V Cast Video and Mobile TV
The Voyager has a few high end multimedia tricks, in case the large touch screen, stereo audio and camera weren't enough. Sure, there's V Cast Video for streaming on-demand video clips and Verizon's music store where you can buy tunes directly on the phone. But even more interesting, the Voyager joins the Samsung u620, LG VX9400 and Motorola Z6tv to offer broadcast digital TV using Qualcomm's MediaFLO technology. This is broadcast over-the-air programming and not streaming digital content served over EVDO. Extend that telescoping TV antenna, pay approximately $10/month additional on your cell phone bill (on top of the $15/month V Cast service) and you've got 8 TV channels to watch: NBC, CBS, ESPN, MTV, Nickelodeon, Comedy Central, NBC News2Go and FOX. The video is large and lovely on the Voyager's excellent 262,000 color external display and with the antenna fully extended we got very good reception, making for the best V Cast Mobile TV experience yet. Yes, there are commercials and some programming is time shifted (and repeated so you get more than 1 chance to catch a show).
|
|
For those not in a Mobile TV coverage area, there's Verizon's standby V Cast video service which offers a wide variety of clips (many are free). While we prefer AT&T's Cellular Video programming selections, V Cast TV is suitable entertainment for the commute or to catch up on sports and news. Since this is streaming video over EVDO, compression and occasional hiccups and data buffering make for a less perfect picture than Mobile TV, but the Voyager's large display improves the experience.
Battery Life
Like the enV VX9900, the Voyager has a 950 mAh Lithium Ion battery that lives under the back cover. Battery life is similar to the enV and other recent high-end Verizon features phones. If you use the phone lightly (30 min./day on the phone, browse the web for 30 minutes/day, watch TV for 30 minutes/day and listen to music for 1 hour/day) it should last 2-3 days on a charge. If you're into V Cast videos, runtimes will be shorter (EVDO and video playback are hard on the battery). Claimed talk time is 4 hours which was on target in our tests (assuming you use the phone for little else).
Conclusion
We liked the LG VX9800 and enV, but the Voyager takes that line up several notches in the multimedia and innovation departments. The large external touch display works well, though not perfectly for touch control and at 400 x 240 pixels and 262k colors, it's Verizon's best phone for watching V Cast Video and Mobile TV. We can't say that the Voyager really competes with the iPhone-- the iPhone is unique when it comes to features and user interface, and the LG offers a keyboard and the usual set of cell phone features the iPhone misses (sending MMS for one). If you're considering both Verizon and AT&T and have a hankering for both phones, we heartily suggest you visit a store and play with them first to get a sense of how different they really are. The Voyager has one of the best cell phone keyboards on the market, a compelling multimedia presentation with great music playback quality (we'd still like to see a more feature-rich player), very good Mobile TV and V Cast. Those who wish to watch full YouTube are out of luck-- you'll need to stick with YouTube mobile (m.youtube.com) and the video player doesn't support lots of formats for home-burned video. Call quality is excellent and reception good, and we find it easy to recommend the Voyager.
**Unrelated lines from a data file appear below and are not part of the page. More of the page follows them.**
* Ga in Ti at 900 K: ML-r²SCAN free energy of segregation to grain boundaries -0.26 eV
* C solute in hcp Co at 600 K: ML-r²SCAN free energy of segregation to grain boundaries -0.56 eV
* Cd in Co at 900 K: ML-r²SCAN free energy of segregation to grain boundaries -0.66 eV
* silicon in nickel at 400 K: ML-r²SCAN free energy of segregation to grain boundaries -0.43 eV
* sulfur in tungsten at 600 K: ML-r²SCAN free energy of segregation to grain boundaries -2.93 eV
* gallium in gold at 500 K: ML-r²SCAN free energy of segregation to grain boundaries -0.29 eV
* germanium in palladium at 600 K: ML-r²SCAN free energy of segregation to grain boundaries -0.60 eV
* gallium in copper at 450 K: ML-r²SCAN free energy of segregation to grain boundaries -0.23 eV
* Ge in hcp Co at 500 K: ML-r²SCAN free energy of segregation to grain boundaries -0.29 eV
* Co in Ti at 800 K: ML-r²SCAN free energy of segregation to grain boundaries -0.66 eV
* Tc in Ti at 600 K: ML-r²SCAN free energy of segregation to grain boundaries -0.44 eV
* Na in Ta at 600 K: ML-r²SCAN free energy of segregation to grain boundaries -1.02 eV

Pro: Great outer and inner displays. Outer touch screen with vibe is innovative and fairly functional. Fantastic QWERTY keyboard, excellent sound quality, very good call quality and A2DP stereo Bluetooth support. Verizon's UI is simple and easy to learn, though some common tasks require too many taps or clicks of of the d-pad. For those in need of direction, VZ Navigator works well on the phone for turn-by-turn directions.
Con: Large and heavy compared to feature phones. Touch screen response sometimes lags and vibration isn't as helpful as you might think. Camera is just so-so.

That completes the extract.